WHAT NEEDS TO BE DONE: Transcribe exactly each line of the entries, from the opening line to the line with "5. tetragonal AgBiF4", with both of those lines included.

DATA FOR PROCESSING:
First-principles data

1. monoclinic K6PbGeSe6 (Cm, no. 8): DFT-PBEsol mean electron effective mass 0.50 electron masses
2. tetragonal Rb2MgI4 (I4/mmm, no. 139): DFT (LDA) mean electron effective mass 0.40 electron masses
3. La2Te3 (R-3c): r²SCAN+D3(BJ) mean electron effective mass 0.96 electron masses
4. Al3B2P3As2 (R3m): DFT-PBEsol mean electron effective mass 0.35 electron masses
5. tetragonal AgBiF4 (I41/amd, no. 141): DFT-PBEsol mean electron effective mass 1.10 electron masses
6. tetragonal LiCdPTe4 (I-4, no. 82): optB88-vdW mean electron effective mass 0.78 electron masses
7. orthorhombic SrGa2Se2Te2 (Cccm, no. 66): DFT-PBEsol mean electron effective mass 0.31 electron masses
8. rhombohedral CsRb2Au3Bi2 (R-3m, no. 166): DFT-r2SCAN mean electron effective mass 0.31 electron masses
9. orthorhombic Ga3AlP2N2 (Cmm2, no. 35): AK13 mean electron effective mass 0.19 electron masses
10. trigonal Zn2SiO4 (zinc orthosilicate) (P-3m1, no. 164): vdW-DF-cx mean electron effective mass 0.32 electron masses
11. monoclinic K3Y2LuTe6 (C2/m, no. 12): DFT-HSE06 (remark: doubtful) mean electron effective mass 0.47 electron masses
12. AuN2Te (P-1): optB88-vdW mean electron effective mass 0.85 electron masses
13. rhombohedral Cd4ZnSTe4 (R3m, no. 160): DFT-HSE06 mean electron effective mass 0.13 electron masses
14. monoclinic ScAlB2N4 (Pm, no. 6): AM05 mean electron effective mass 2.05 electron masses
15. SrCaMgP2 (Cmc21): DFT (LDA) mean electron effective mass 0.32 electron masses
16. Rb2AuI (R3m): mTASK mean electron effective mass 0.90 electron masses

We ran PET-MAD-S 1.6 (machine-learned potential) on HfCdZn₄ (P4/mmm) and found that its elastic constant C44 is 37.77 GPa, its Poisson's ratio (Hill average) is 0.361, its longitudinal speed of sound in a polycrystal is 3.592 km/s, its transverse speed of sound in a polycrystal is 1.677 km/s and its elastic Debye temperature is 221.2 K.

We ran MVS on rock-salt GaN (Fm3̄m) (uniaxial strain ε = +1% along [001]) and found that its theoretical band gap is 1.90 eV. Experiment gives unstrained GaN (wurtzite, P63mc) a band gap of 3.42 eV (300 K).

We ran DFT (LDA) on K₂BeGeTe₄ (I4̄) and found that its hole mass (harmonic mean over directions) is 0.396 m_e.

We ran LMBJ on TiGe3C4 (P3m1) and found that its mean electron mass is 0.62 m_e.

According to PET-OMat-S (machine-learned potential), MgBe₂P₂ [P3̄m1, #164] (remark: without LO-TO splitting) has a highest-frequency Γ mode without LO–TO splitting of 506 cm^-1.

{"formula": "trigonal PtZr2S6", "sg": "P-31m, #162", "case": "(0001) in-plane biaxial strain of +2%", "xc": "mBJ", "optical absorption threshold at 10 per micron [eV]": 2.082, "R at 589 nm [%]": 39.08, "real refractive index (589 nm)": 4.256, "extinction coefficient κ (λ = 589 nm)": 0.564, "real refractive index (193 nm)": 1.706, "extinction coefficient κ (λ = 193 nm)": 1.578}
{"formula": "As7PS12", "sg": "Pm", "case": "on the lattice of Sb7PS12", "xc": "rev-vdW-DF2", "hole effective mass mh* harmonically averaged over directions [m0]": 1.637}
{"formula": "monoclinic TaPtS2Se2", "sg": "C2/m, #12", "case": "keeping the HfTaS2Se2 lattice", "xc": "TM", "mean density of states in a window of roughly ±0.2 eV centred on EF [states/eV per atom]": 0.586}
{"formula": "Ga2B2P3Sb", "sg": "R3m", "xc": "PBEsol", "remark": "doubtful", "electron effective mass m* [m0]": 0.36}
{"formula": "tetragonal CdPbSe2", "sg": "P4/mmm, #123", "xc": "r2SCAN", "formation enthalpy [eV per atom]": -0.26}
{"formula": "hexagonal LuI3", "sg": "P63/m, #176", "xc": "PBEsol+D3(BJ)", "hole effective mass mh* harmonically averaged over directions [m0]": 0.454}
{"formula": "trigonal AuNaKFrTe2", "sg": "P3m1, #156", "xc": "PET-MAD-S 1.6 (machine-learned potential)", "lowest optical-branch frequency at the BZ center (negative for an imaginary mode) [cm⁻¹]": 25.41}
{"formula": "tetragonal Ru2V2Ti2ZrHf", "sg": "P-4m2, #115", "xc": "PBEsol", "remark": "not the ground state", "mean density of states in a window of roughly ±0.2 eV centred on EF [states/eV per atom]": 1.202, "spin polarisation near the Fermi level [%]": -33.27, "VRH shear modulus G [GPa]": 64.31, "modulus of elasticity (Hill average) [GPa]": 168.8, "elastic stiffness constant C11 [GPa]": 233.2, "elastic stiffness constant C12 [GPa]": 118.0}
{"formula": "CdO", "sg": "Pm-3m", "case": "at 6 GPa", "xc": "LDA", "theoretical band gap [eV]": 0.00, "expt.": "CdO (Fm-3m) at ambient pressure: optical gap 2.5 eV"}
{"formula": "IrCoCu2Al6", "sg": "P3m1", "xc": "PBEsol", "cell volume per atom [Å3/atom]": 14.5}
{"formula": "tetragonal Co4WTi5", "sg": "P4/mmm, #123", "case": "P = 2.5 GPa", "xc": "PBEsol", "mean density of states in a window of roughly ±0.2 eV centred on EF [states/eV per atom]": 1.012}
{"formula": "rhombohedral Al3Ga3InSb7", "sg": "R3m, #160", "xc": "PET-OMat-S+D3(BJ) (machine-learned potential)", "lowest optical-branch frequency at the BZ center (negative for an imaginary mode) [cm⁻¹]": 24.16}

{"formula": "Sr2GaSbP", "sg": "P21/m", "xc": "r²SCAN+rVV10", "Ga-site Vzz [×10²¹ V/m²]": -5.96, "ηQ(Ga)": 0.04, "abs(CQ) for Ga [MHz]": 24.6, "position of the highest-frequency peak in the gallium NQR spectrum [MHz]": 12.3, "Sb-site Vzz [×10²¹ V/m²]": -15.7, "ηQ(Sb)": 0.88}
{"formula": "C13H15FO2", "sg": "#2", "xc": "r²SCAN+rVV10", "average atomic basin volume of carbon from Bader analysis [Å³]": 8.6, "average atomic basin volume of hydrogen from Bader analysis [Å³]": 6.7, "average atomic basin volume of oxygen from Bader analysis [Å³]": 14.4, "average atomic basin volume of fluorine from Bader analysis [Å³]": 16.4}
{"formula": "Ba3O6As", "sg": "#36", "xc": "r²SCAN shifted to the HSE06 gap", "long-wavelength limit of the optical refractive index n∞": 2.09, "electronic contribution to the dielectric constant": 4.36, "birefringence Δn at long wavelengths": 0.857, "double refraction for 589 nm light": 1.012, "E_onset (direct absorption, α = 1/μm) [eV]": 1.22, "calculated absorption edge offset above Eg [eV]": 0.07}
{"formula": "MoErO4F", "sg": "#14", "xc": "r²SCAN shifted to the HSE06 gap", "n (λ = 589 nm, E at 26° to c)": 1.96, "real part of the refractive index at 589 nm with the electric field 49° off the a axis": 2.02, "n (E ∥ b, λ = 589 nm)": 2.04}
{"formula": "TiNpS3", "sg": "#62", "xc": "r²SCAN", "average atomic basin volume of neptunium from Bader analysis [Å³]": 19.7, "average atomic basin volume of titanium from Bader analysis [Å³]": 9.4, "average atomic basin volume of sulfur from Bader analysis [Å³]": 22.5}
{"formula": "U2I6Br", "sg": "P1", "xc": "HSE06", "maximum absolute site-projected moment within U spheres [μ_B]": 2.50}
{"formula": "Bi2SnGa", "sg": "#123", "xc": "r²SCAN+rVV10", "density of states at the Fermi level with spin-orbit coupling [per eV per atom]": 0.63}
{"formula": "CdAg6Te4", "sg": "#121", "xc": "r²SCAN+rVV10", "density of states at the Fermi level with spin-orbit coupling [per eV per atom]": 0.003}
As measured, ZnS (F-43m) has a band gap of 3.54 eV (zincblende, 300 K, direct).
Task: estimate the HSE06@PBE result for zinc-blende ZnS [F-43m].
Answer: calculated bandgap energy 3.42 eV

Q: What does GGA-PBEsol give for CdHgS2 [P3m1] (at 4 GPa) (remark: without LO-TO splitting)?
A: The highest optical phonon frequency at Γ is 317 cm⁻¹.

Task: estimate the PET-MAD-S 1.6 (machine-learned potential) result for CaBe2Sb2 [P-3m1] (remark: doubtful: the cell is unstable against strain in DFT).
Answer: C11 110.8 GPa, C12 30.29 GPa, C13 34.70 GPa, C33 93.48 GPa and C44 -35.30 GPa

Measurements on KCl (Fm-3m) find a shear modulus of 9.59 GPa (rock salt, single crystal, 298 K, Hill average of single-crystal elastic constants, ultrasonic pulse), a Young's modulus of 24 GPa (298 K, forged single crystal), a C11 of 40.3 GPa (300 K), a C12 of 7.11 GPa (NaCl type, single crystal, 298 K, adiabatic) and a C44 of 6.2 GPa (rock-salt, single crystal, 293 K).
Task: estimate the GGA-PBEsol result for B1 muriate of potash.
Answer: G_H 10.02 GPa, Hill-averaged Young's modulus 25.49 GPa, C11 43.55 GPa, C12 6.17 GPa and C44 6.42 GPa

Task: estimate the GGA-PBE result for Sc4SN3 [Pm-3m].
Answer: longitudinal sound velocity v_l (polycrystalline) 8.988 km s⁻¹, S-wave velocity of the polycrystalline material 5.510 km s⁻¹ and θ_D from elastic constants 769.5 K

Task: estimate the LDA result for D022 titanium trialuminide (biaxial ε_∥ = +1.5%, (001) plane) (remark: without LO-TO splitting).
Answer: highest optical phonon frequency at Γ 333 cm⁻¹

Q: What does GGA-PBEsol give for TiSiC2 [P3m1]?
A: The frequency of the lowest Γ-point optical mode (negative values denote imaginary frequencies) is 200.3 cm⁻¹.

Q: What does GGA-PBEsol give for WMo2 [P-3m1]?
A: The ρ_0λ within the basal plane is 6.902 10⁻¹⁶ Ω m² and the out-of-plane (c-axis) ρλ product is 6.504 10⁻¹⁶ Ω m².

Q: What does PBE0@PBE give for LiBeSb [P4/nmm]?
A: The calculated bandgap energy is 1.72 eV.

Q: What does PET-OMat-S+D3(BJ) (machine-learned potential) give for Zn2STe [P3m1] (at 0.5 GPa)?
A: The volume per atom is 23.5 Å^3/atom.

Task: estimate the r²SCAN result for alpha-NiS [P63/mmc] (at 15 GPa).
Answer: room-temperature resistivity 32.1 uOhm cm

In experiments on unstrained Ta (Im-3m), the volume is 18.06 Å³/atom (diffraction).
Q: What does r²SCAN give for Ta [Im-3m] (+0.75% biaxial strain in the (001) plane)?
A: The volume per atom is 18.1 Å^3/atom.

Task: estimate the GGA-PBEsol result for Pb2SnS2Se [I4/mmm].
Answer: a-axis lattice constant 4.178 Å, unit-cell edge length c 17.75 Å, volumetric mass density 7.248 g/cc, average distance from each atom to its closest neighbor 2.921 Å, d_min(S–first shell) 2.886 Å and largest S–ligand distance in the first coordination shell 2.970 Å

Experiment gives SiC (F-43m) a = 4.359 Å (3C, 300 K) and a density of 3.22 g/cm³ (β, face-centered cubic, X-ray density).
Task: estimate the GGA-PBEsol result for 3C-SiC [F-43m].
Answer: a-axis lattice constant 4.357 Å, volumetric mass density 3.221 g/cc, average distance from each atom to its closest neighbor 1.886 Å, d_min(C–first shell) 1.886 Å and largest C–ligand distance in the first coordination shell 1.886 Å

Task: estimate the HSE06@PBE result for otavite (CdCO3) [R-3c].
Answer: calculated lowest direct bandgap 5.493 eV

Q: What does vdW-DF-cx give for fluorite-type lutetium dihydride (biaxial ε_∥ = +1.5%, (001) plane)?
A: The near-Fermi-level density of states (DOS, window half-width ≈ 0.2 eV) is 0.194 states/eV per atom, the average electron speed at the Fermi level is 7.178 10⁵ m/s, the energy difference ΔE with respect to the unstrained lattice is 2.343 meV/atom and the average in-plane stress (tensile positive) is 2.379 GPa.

RESPONSE AREA:
First-principles data

1. monoclinic K6PbGeSe6 (Cm, no. 8): DFT-PBEsol mean electron effective mass 0.50 electron masses
2. tetragonal Rb2MgI4 (I4/mmm, no. 139): DFT (LDA) mean electron effective mass 0.40 electron masses
3. La2Te3 (R-3c): r²SCAN+D3(BJ) mean electron effective mass 0.96 electron masses
4. Al3B2P3As2 (R3m): DFT-PBEsol mean electron effective mass 0.35 electron masses
5. tetragonal AgBiF4 (I41/amd, no. 141): DFT-PBEsol mean electron effective mass 1.10 electron masses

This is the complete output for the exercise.